* QUOTED PASSAGE
'''
Skip to contents

Computationally optimized function for determining the best kappa parameter for the optimal similarity

Usage

gos_bestkappa(
  formula,
  data = NULL,
  kappa = seq(0.05, 1, 0.05),
  nrepeat = 10,
  nsplit = 0.5,
  cores = 1
)

Arguments

formula

A formula of GOS model.

data

A data.frame or tibble of observation data.

kappa

(optional) A numeric value of the percentage of observation locations with high similarity to a prediction location. \(kappa = 1 - tau\), where tau is the probability parameter in quantile operator. kappa is 0.25 means that 25% of observations with high similarity to a prediction location are used for modelling.

nrepeat

(optional) A numeric value of the number of cross-validation training times. The default value is 10.

nsplit

(optional) The sample training set segmentation ratio,which in (0,1). Default is 0.5.

cores

(optional) Positive integer. If cores > 1, a parallel package cluster with that many cores is created and used. You can also supply a cluster object. Default is 1.

Value

A list.

bestkappa

the result of best kappa

cvrmse

all RMSE calculations during cross-validation

cvmean

the average RMSE corresponding to different kappa in the cross-validation process

plot

the plot of rmse changes corresponding to different kappa

References

Song, Y. (2022). Geographically Optimal Similarity. Mathematical Geosciences. doi: 10.1007/s11004-022-10036-8.
'''
* PROBLEM DESCRIPTION
Answer these questions from the gos_bestkappa documentation above.
1. What is the default value of nrepeat?
2. What is created and used when cores is greater than 1?
3. Which component of the returned list holds all RMSE calculations made during cross-validation?

* DATA EXTRACT
'''
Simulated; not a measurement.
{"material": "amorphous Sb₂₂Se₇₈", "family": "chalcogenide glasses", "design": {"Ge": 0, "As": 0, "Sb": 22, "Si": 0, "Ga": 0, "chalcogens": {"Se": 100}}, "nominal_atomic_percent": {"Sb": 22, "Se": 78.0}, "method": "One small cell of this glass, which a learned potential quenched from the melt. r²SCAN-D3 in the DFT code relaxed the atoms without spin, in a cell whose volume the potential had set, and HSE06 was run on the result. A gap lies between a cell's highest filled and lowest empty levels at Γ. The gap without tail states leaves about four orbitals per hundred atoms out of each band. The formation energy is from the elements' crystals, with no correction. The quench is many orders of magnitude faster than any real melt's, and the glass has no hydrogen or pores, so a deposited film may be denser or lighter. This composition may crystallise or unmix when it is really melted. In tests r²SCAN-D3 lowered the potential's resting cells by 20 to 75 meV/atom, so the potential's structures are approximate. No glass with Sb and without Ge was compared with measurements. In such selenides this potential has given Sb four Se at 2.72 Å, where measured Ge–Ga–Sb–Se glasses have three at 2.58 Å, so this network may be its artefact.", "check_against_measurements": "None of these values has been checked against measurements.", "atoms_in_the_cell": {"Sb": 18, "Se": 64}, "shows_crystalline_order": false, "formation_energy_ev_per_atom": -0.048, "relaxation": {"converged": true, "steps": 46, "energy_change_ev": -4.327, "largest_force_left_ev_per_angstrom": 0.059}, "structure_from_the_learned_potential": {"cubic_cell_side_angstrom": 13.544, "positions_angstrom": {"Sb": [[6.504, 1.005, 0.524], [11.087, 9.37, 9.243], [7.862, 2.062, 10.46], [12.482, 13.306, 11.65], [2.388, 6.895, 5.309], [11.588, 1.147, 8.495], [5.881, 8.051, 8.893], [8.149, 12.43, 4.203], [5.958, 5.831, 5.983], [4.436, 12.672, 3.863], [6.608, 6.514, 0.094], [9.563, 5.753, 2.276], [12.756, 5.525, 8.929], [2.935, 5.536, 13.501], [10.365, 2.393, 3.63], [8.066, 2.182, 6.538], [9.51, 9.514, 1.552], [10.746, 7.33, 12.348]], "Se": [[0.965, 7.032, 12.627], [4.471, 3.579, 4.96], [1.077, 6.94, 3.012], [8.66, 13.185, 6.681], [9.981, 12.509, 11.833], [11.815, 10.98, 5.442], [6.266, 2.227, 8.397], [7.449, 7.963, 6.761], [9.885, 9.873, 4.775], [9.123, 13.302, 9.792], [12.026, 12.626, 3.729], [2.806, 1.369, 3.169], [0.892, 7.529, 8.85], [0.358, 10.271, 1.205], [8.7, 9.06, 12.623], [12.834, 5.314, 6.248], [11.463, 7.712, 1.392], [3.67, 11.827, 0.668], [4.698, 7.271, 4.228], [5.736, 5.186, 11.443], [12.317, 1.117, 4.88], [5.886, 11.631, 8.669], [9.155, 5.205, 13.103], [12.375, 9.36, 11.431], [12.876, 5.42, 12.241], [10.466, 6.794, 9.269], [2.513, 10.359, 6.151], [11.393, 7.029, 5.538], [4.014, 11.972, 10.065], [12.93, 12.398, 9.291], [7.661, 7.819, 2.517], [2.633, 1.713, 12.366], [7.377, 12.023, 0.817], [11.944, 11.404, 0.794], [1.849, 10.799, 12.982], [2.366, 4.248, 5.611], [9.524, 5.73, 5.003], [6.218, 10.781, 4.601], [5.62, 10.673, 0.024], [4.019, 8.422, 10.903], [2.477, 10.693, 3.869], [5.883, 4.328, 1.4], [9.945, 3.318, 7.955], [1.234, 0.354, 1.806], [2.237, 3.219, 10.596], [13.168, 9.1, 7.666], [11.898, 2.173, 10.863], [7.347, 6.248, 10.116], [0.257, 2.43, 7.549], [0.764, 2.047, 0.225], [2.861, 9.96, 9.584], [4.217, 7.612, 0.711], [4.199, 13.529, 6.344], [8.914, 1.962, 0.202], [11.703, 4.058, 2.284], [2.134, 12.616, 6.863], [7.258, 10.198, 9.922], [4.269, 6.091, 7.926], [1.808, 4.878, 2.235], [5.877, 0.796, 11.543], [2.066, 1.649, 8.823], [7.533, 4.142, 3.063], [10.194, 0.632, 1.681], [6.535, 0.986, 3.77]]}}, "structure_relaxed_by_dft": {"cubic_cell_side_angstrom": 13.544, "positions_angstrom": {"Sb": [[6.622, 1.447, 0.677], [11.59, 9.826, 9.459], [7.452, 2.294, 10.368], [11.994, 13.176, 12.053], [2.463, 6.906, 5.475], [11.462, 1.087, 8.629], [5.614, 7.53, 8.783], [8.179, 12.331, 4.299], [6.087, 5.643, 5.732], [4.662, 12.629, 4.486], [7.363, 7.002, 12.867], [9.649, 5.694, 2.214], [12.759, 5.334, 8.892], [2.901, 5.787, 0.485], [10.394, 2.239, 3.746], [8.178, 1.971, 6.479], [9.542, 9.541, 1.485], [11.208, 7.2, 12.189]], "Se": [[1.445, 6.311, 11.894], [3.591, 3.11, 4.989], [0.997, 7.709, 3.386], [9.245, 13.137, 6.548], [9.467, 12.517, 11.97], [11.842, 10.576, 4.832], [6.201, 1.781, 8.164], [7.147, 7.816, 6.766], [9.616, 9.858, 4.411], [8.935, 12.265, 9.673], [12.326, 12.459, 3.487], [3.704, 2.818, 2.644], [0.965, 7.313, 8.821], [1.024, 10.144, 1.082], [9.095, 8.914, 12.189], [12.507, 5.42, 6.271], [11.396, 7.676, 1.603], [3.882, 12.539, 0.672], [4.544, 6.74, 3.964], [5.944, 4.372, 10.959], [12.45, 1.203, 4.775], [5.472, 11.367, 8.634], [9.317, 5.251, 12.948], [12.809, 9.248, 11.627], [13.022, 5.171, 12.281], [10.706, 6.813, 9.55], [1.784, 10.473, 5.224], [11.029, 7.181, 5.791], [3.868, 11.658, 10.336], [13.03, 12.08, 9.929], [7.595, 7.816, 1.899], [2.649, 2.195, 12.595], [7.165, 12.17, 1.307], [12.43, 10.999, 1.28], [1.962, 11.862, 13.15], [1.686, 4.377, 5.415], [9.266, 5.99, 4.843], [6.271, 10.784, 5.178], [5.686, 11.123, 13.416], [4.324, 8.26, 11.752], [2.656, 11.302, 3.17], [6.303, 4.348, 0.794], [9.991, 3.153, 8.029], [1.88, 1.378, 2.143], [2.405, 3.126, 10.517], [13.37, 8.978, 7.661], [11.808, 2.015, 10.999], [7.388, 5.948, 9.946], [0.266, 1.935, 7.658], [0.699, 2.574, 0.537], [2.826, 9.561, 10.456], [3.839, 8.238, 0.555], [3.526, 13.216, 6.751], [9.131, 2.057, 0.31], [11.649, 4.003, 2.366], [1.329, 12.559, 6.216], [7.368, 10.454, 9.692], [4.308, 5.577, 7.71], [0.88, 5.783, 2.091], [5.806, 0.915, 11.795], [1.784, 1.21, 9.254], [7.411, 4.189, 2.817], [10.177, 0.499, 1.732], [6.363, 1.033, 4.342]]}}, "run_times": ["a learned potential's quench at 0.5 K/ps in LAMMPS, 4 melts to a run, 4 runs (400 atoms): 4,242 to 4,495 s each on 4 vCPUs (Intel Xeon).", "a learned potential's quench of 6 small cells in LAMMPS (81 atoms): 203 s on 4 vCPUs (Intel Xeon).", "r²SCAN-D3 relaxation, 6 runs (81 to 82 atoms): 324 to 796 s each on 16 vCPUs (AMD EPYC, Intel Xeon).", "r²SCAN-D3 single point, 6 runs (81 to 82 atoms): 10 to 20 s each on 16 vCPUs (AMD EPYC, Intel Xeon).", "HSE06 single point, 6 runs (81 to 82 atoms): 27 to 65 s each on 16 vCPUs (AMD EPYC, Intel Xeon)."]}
'''
'''
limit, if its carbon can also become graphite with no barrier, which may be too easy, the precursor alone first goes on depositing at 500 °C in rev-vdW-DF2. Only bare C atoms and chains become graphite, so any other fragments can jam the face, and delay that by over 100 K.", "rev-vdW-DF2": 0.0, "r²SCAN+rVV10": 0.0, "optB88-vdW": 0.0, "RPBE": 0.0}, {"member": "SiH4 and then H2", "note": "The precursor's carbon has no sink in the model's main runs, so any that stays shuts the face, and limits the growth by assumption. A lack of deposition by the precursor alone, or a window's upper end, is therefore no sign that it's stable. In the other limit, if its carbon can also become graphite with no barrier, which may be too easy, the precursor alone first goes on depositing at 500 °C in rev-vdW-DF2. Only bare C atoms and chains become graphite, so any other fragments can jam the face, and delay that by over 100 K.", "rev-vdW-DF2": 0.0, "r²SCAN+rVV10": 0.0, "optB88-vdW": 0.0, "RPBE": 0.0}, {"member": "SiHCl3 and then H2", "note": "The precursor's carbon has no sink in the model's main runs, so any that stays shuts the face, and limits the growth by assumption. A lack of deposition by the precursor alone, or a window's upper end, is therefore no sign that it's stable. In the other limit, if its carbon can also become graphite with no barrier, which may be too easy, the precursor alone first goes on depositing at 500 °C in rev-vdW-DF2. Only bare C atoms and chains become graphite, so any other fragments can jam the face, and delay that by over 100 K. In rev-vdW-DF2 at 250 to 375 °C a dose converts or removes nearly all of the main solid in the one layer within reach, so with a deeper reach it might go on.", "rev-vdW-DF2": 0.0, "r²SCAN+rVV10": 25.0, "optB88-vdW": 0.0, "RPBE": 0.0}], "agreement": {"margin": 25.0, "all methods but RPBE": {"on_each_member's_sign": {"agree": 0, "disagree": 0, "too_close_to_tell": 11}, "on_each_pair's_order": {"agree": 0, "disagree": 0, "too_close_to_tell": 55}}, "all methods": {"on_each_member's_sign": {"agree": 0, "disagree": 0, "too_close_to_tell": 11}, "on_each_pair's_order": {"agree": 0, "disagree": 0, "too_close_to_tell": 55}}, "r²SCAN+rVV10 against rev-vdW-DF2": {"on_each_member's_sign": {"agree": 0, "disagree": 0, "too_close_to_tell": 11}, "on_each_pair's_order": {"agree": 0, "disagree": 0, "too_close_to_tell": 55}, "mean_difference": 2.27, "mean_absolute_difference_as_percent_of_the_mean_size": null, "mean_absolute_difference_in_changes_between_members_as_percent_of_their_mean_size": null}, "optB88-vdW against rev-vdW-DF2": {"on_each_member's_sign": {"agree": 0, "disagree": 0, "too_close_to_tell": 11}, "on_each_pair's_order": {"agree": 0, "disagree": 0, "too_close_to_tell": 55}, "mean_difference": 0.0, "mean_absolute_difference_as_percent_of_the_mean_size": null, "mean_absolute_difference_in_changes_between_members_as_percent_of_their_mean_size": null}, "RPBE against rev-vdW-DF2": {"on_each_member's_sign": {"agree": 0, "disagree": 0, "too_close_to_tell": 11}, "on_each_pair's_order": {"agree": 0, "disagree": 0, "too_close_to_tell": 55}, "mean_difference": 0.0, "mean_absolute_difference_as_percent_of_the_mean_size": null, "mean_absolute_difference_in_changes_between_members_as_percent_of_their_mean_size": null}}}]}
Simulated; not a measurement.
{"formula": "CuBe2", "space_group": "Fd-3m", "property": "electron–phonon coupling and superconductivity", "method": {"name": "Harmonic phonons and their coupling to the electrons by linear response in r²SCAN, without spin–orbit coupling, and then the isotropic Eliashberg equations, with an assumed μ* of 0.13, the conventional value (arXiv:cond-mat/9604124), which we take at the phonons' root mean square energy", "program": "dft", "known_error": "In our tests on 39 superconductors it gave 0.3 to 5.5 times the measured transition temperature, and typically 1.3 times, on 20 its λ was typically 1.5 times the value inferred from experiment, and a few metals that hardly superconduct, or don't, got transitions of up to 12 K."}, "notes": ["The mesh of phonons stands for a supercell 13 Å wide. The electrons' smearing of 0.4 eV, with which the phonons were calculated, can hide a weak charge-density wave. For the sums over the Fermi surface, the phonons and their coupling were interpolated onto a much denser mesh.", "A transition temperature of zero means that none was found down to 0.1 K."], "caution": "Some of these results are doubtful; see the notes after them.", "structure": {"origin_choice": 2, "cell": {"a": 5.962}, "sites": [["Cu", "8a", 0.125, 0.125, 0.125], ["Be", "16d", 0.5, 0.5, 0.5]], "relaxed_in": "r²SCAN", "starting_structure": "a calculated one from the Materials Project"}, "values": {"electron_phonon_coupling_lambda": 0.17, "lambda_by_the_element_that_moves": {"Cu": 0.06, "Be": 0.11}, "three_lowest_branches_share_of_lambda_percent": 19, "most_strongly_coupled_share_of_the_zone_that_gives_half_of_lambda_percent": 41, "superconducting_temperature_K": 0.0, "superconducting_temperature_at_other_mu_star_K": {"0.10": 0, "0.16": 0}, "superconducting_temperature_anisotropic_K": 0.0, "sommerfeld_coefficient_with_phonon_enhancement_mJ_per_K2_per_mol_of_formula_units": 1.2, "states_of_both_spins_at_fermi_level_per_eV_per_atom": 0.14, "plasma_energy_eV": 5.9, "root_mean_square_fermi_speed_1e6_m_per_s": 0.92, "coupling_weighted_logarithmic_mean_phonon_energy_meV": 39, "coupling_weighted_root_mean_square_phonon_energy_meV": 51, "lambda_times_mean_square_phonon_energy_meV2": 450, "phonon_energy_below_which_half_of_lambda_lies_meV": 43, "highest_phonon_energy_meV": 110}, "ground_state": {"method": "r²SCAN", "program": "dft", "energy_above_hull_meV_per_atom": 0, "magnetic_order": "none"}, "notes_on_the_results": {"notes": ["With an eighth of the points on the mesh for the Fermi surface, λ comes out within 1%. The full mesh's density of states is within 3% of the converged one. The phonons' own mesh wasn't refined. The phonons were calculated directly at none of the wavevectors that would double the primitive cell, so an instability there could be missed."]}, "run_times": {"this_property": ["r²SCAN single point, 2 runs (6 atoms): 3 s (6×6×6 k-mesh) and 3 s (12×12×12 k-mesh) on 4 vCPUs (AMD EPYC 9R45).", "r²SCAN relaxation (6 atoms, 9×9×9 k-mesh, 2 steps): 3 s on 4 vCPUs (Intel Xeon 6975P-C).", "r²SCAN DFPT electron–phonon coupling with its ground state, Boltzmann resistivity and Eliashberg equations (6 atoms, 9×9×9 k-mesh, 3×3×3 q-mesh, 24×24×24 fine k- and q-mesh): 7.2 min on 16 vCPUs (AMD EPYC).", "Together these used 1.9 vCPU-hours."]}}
'''
* RESPONSE TO THE TASK
1. 10.
2. A parallel package cluster with that many cores.
3. cvrmse.